Public versus Private: the future of R&D in NZ
While New Zealand public spending in the sector has been on par with the OECD average, the private sector simply hasn't been pulling its weight and that, in large part, is down to the way R&D is treated for tax purposes both locally and internationally.
Tax breaks of 12.5% for businesses spending more than $100,000 on R&D will be introduced from April next year to encourage businesses to invest in research, but it's a move that comes at a cost.

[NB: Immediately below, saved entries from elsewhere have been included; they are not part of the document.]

DFT results

Sn3SSe5 (space group Cm), 2D form, 1 ML by PBE+D3(BJ) (remark: doubtful) -> mean electron mass 0.33 m_e
Li2Ga2TeSe3 (space group Fmm2) by PBEsol (remark: doubtful) -> mean electron mass 0.15 m_e
Sb2STe2 (space group R3m) by r2SCAN+rVV10 -> mean electron mass 0.11 m_e
ScAlO3 (space group R3c) by PBEsol (remark: doubtful) -> mean electron mass 2.75 m_e
K3S2O (space group P3) by PBE -> mean electron mass 0.49 m_e
LiAuI4 (space group P21/c), sheet, 2 layers by PBE+D3(BJ) (remark: doubtful) -> mean electron mass 1.55 m_e
SnSi2Ge3 (space group I-4m2) by RPBE -> mean electron mass 0.15 m_e
Na2BiSbO4 (space group C2) by PBE -> mean electron mass 0.44 m_e
MgZnSi2O6 (space group R3) by r2SCAN -> mean electron mass 0.40 m_e
CdZnSn2O6 (space group R3) by PBEsol -> mean electron mass 0.18 m_e
PbSi3C4 (space group P3m1) by GLLB-SC -> mean electron mass 0.36 m_e
Ge3Sn3N8 (space group Pm) by PBE -> mean electron mass 0.14 m_e
Hf3S5Se (space group Cm) by rVV10 (remark: doubtful) -> mean electron mass 0.54 m_e
AlP3O9 (space group Cc) by mBJ -> mean electron mass 0.68 m_e
PbCdHgSeTe2 (space group Cm) by LAK -> mean electron mass 0.27 m_e
MoW3Se2Te6 (space group Pmm2) by rev-vdW-DF2 -> mean electron mass 0.53 m_e
W2SSe3 (space group Pmc21) by r2SCAN+D3(BJ) (remark: doubtful) -> mean electron mass 0.69 m_e
Ti3SnSi4S16 (space group I-4m2) by PBE+D3(BJ) -> mean electron mass 0.59 m_e
CdZn3O4 (space group Amm2) by PBE+U -> mean electron mass 0.18 m_e
CuI (space group P3m1), 2D form, thickness of 3 layers by PBE+D3(BJ) -> mean electron mass 0.28 m_e
Cs2TeSe2 (space group Cmc21) by PBE -> mean electron mass 0.53 m_e
CdHgZn2S4 (space group P3m1) by r2SCAN -> mean electron mass 0.15 m_e
ScGe2SbS5 (space group P3m1), 2D form, 1 ML by rVV10 -> mean electron mass 3.08 m_e
K6NbSbSe8 (space group R3) by PBE -> mean electron mass 0.53 m_e
ZnCdGeSiO6 (space group R3) by PBEsol -> mean electron mass 0.25 m_e
InAlO3 (space group R32) by PBE -> mean electron mass 0.25 m_e
NaLi5Cl4Br2 (space group C2/m) by LDA -> mean electron mass 0.37 m_e
HfSSe (space group C2/m), 2D form, thickness of 3 layers by LDA -> mean electron mass 0.39 m_e
Ga8Se5S3, 2D form by r2SCAN -> mean electron mass 0.27 m_e
Na3LiH4 (space group Pm-3m) by PBEsol -> mean electron mass 0.64 m_e
WMoSe4 (space group Pmma), 2D form, thickness of 2 layers by GLLB-SC (remark: doubtful) -> mean electron mass 0.71 m_e
InAlS3 (space group Cm), 2D form, thickness of 2 layers by PBE+D3 (remark: doubtful) -> mean electron mass 0.43 m_e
Computed values

MgInBr2Cl (No. 123), +3% uniaxial strain parallel to [110] / HSE06 hybrid DFT / lattice constant a 5.424 angstrom / unit-cell parameter c 4.859 angstrom / calculated density 3.888 g/cc / average nearest-neighbor distance ⟨dNN⟩ 2.785 angstrom / minimum first-shell coordination distance d_min of Cl 2.429 angstrom / longest Cl–neighbour distance in the first coordination sphere 2.429 angstrom
Hf2V3Co intermetallic (No. 166), -1% uniaxial strain parallel to [11-20] / r2SCAN meta-GGA / lattice constant a 5.092 angstrom / unit-cell parameter c 12.41 angstrom / calculated density 10.23 g/cc / average nearest-neighbor distance ⟨dNN⟩ 2.673 angstrom / minimum first-shell coordination distance d_min of V 2.522 angstrom / longest V–neighbour distance in the first coordination sphere 2.546 angstrom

Computed values

CsCl-type cobalt monosilicide (Pm-3m) by PBEsol => mean density of states in a window of roughly ±0.4 eV centred on EF 0.689 states/eV per atom, spin polarisation of the electronic states near the Fermi level -36.45 %, maximum site-projected spin moment 0.502 μB
tetragonal LaRuRhAs2 (I-4m2), neutral vacant La site (Va_La), 25-atom cell by HSE06 => mean density of states in a window of roughly ±0.4 eV centred on EF 0.355 states/eV per atom
orthorhombic PdCu2Se4 (Imma) by HSEsol => mean density of states in a window of roughly ±0.4 eV centred on EF 0.454 states/eV per atom
tetragonal CsRu2As2 (I4/mmm), neutral O interstitial (O_i), 25-atom cell by HSE06 => mean density of states in a window of roughly ±0.4 eV centred on EF 0.463 states/eV per atom
monoclinic Ta2Nb4MoW5 (Cm) by PBEsol => mean density of states in a window of roughly ±0.4 eV centred on EF 0.706 states/eV per atom, mixing energy relative to TaNb2Mo3 and TaNb2W3 in the P2/m structure -0.686 meV/atom
hexagonal Ba2AgAuSb2 (P-6m2), substitutional Sn on the Sb site (Sn_Sb) (next to 3 Ag), 1 in 8 by optB88-vdW => mean density of states in a window of roughly ±0.4 eV centred on EF 0.266 states/eV per atom
hexagonal Nb6CuAs2 (P-62m) by MS-PBEl => mean density of states in a window of roughly ±0.4 eV centred on EF 0.797 states/eV per atom
monoclinic Pd2Au7CuSn6 (Pm), substitutional Ag on the Au site (Ag_Au) (site 5 of 7), 7.14% Ag by r2SCAN+D3(BJ) (remark: doubtful: the cells may differ in a second way, such as a distortion that only some of them made, so their differences needn't come from the stated change) => mean density of states in a window of roughly ±0.4 eV centred on EF 0.318 states/eV per atom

| Compound | Symmetry | System | Theory | Remark | Result | expt. |
|---|---|---|---|---|---|---|
| Ti7Pb | I4/mmm | - | PET-MAD-S 1.6 (machine-learned potential) | - | elastic stiffness constant C44 54.25 GPa; isotropic Poisson ratio (VRH) 0.341 | - |
| YScO4 | Cm | +1% biaxial strain in the (001) plane, other dimensions held | DFT-HSE06 | - | calculated band gap 5.37 eV | - |
| Tl2TeCl4I2 | #87 | - | DFT-r2SCAN | - | bulk elastic modulus 14 GPa | - |
| ScMnPt4 | #216 | - | SevenNet-0 (machine-learned potential) | - | lowest zone-centre optic mode frequency (negative when imaginary) -43.74 cm-1 | - |
| InGa6P4Sb3 | #8 | +1.5% uniaxial strain along [010] | WC | - | V/N 24.5 Å^3/atom | - |
| TaW2Ti4Cu2 | #12 | - | DFT-HSE06 | doubtful: it includes the strain energy of another functional's geometry | formation energy 0.14 eV per atom | - |
| Sc2IrCo | #123 | P4/mmm order with 33% unlike pairs | DFT-PBEsol | - | length of lattice vector a 4.427 Å; lattice constant c 3.151 Å; ρ_calc 9.172 g/cm3; mean NN distance 2.702 Å | - |
| Si3H12AlN | #160 | - | DFT-HSE06 | doubtful: it includes the strain energy of another functional's geometry | formation energy -0.08 eV per atom | - |
| MnCo2Pb | #225 | +1.5% uniaxial strain along [001], other dimensions held | SevenNet-0 (machine-learned potential) | - | strain energy 1.824 meV per atom; uniaxial stress σ (positive in tension) 2.685 GPa | - |
| Au7Ni3 | #12 | - | DFT-r2SCAN | - | V/N 15.5 Å^3/atom | - |
| CaTl2Se2O8 | #166 | - | DFT-HSE06 | doubtful: two programs disagree under PBEsol | harmonic mean of the directional hole effective masses 2.099 mₑ | - |
| YScIn6 | P4/mmm | - | PET-MAD-S 1.6 (machine-learned potential) | - | elastic stiffness constant C44 27.21 GPa; isotropic Poisson ratio (VRH) 0.311; longitudinal sound velocity vl (polycrystalline) 3.465 km/s; transverse sound velocity vt of the polycrystalline aggregate 1.815 km/s; elastic Debye temperature θD 210.9 K | - |
| tetragonal SrMoO4 | - | - | DFT-r2SCAN | - | electron effective mass 2.48 mₑ | - |
| V2CrTi | P4/mmm | - | DFT-PBEsol | - | lowest zone-centre optic mode frequency (negative when imaginary) 170.5 cm-1 | - |
| Sr2MgSO6 | Fm-3m | - | SevenNet-0 (machine-learned potential) | - | Hill-averaged shear modulus GH 76.37 GPa; isotropic Young's modulus in the Voigt–Reuss–Hill (VRH) scheme 195.6 GPa; elastic stiffness constant C11 215.9 GPa; elastic stiffness constant C12 114.7 GPa; elastic stiffness constant C44 100.7 GPa; isotropic Poisson ratio (VRH) 0.280 | - |
| Mn5B2Si | I4/mcm | - | PBEsol+DMFT | - | maximum PM-phase persistent d-shell moment 1.090 Bohr magnetons; largest equal-time local magnetic moment of any d shell 2.168 Bohr magnetons; quasiparticle mass enhancement 2.307 | - |
| Ga5AlAs4Sb2 | #156 | - | PET-OMat-S (machine-learned potential) | without LO-TO splitting | highest-frequency Γ mode without LO–TO splitting 320 cm-1 | - |
| Mg3BN3 | #123 | - | DFT-r2SCAN | - | V/N 10.6 Å^3/atom | Mg3BN3 (P63/mmc): volume = 12.46 Å³/atom (diffraction) |
| HfFe2In | #123 | - | DFT-PBEsol | doubtful | spin-orbit-induced magnetic anisotropy energy (positive for an easy axis) 0.026 meV per atom | - |
| Cu2ZnGeTe4 | #121 | +0.5% biaxial strain in the (110) plane | DFT-r2SCAN | - | strain perpendicular to the (110) plane -0.352 % | - |
| InGa3AlSb5 | Cm | - | LAK | - | harmonic mean of the directional hole effective masses 0.105 mₑ | - |
| Na3FeO4 | #139 | - | DFT-HSE06 | not the ground state | net magnetization 0.62 μB/atom | - |
| VAu3 | Pm-3m | - | MACE-MPA-0 (machine-learned potential) | - | V/N 17.6 Å^3/atom | - |
| half-Heusler MgCuSb | #216 | +3% biaxial strain in the (001) plane, other dimensions held | DFT-r2SCAN | - | DOS within ~0.2 eV of EF 0.118 states/eV per atom; strain energy 16.90 meV per atom; average in-plane stress (tensile positive) 4.366 GPa | - |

The Callaghan Innovation Growth Grant fund, set up to drive the sector along, will cease to take on board new applications, bringing the $657 million fund to a close.
Other grant schemes operated by the agency will continue, but these tend to offer top-up funds or funding for individuals for study purposes rather than the large-scale funding that the Growth Grant fund covered.
Many companies have shied away from applying for government grants because of the sheer volume of compliance requirements needed, so for those companies this change will allow them to more directly invest in their own R&D and claim back spending as they incur it.
But for some, the Callaghan Innovation fund has provided a boon that has helped drive their development and commercialisation and which has lead to a number being sold to international players - albeit without any suggestion that the loans and grants would be repaid.
Callaghan has courted controversy during its tenure, however, with the decision to lay a complaint with the Serious Fraud Office over one of its grants and the inclusion of a contract clause requiring applicants not bring the organisation into disrepute, and quite what the organisation will become after April's changeover is yet to be determined, in public at least.
Ultimately, the proof will lie in New Zealand's ranking in the OECD and whether this move will mean we claw our way back to merely being average instead of underperforming.